Rachel Roberts: Ruff, Ruff, Ruff
- goldenstateservicesj
- Sep 20, 2025
- 4 min read

There used to be more than one definition of the word sexy. It’s come to mean sexually attractive, or attractive full-stop. Long ago, maybe a century ago or thereabouts, it was sometimes used in another sense, to mean someone who was sexually inclined, who had a sexual appetite, which, in a way, is sort of the opposite. In order to GET sex such people often adorn themselves in gear designed to send the signal that that’s what they’re about, but that doesn’t necessarily equal beauty. As often as not, it registers as ridiculous or grotesque, and certainly obvious. But it’s equally true that enough people want sex that they are far from deterred by such slutty gear, and so the world goes ’round. (I never use the word slutty derogatorially, btw. Sluttiness is next to Godliness in my personal system of weights and measures. A few feet away maybe, but next to it). Anyway, prior to the sexual revolution and for a good while after, people who were up front about their animal drives were fairly rare. Certainly, they were ostracized and even persecuted for centuries. By the mid 20th century, they were merely subjects of pity or insult or ridicule. This lengthy intro, of course, is by way of background, for many of the characters that Rachel Roberts (1927-80) used to play. Roberts was not a beautiful woman in the traditional sense, but many of her characters were sexy in this older way. She was excellent at playing lustful gals.
One suspects that in doing so Roberts was expressing aspects of her own nature. She is said to have balked at the restrictions of her strict Baptist upbringing in small-town Wales. She studied at RADA and was acting in regional repertory theatre in Swansea by the time she was 23. The names of her early roles in films, and the movies themselves, tell the story of her screen persona: a barmaid in The Limping Man (1953), Pat the Pregnant Inmate in The Weak and the Wicked (1954), a prostitute in Our Man in Havana (1959). She won BAFTA awards for her performances in kitchen sink dramas like Saturday Night and Sunday Morning (1960) and This Sporting Life (1963). She was also a prostitute in the Lionel Bart’s West End musical Maggie May (1964).

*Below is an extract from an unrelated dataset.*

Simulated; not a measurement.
{"formula": "PdAu8Al2", "space_group": "C2/m", "property": "Bader charges", "method": {"name": "r²SCAN, with Bader's analysis of the density", "program": "our DFT code", "known_error": "In our tests on over 100 crystals, our DFT code's and VASP's mean charges of an element differed by 0.01 e in the median, and by about 0.3 e at most, in perchlorates, where our DFT code's match a calculation with all the electrons."}, "notes": ["Sites are numbered by element in the order of the structure's list, and are given only where an element's atoms differ by 0.05 e or more.", "A Bader charge is not an oxidation state: in a salt it's usually smaller, and in an alloy it also counts how the atoms share the space.", "Our own script averages the atoms' charges, and gives any maximum of the density on a bond between two like atoms of a non-metal or metalloid to those atoms.", "Electrons between the atoms, as in an electride, count as an atom's unless the density has a maximum there.", "The values leave out spin–orbit coupling."], "structure": {"cell": {"a": 14.27, "b": 4.133, "c": 6.614, "beta": 109.54}, "sites": [["Pd", "2a", 0, 0, 0], ["Au", "4i", 0.1059, 0, 0.4625], ["Au", "4i", 0.179, 0, 0.9232], ["Au", "4i", 0.3518, 0, 0.7862], ["Au", "4i", 0.4555, 0, 0.2711], ["Al", "4i", 0.2786, 0, 0.3426]], "relaxed_in": "r²SCAN", "starting_structure": "a calculated one from the Alexandria database"}, "values": {"mean_charges_e": {"Pd": 0.03, "Au": -0.49, "Al": 1.95}, "charges_of_unlike_sites_e": {"Au1": -0.65, "Au2": -0.44, "Au3": -0.62, "Au4": -0.26}, "mean_basin_volumes_Å3": {"Pd": 15.9, "Au": 19.4, "Al": 6.4}}, "ground_state": {"method": "r²SCAN", "program": "our DFT code", "energy_above_hull_meV_per_atom": 66, "magnetic_order": "none"}, "run_times": {"this_property": ["Our DFT code, r²SCAN single point with Bader charges (11 atoms, 512 k-points): 33 s on 16 vCPUs (Intel Xeon)."]}}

In 1960 Roberts married Rex Harrison. The pair appeared opposite each other in the 1968 screen adaptation of the naughty French farce A Flea in Her Ear with Louis Jordan and Rosemary Harris. But Harrison and Roberts had a rough and tumble time of it thanks to a shared enthusiasm for the bottle, resulting in embarassing public dust-ups, and lots of jaw-dropping behavior on Roberts’ part. There are many tales of her getting so plastered at parties that she would begin doing dog impressions (on all fours, like Howard Morris in High Anxiety). Shw would also launch into mortifying verbal tidal waves of abuse against Harrison. One can only take so much. They were divorced in 1971.
Harrison went on to two other wives, but Roberts however was not so fortunate in her personal life. She continued to be given to bouts of drinking and depression for the rest of her life. Ironically, this is the period during which Americans will know her work best, for she moved to Hollywood and made that her new base of operations. Among other things, she played a madam in The Wild Rovers (1971), and was also in Murder on the Orient Express (1974) and Picnic at Hanging Rock (1965), then was cast as a regular on The Tony Randall Show (1976-78), then went on to roles in Foul Play (1978, picture above, maybe her best known role?), the modern horror classic When a Stranger Calls (1979), et al. Roberts was also in several Broadway plays. She won a Drama Desk award for he performance in Habeas Corpus (1975), partial recompense for the fact that her Oscar and Tony nominations had not been wins.
Still, it couldn’t console her for the loss of Harrison, whom she continued to love and fixate on. In 1980, she made her exit from this mortal platform in the most dramatic way possible by drinking lye or Drano or some other similar caustic substance, then crashing through a plate glass window in her home as she ran through the house in agony. The coroner also found what would have been a lethal amount of barbiturates and alcohol in her system, just in case the alkali and shards of glass hadn’t done the job. The woman wanted to be dead.
To cite the reckless aphorism, I don’t know if Roberts drove fast, but she can’t have left a sexy corpse. Her remains were, unsurprisingly, cremated. A decade after her death, her close friend Jill Bennett, ex-wife of playwright John Osborne, also committed suicide, with pills. In 1992 director Lindsay Anderson, scattered the ashes of both women over the river Thames in a filmed boat party attended by many of their professional friends. Anderson had directed Roberts in such films as This Sporting Life and O Lucky Man (1973).
Roberts’ last film Charlie Chan and the Curse of the Dragon Queen was released posthumously in 1981. Her diary was published in 1984 as No Bells on Sunday: The Memoirs of Rachel Roberts.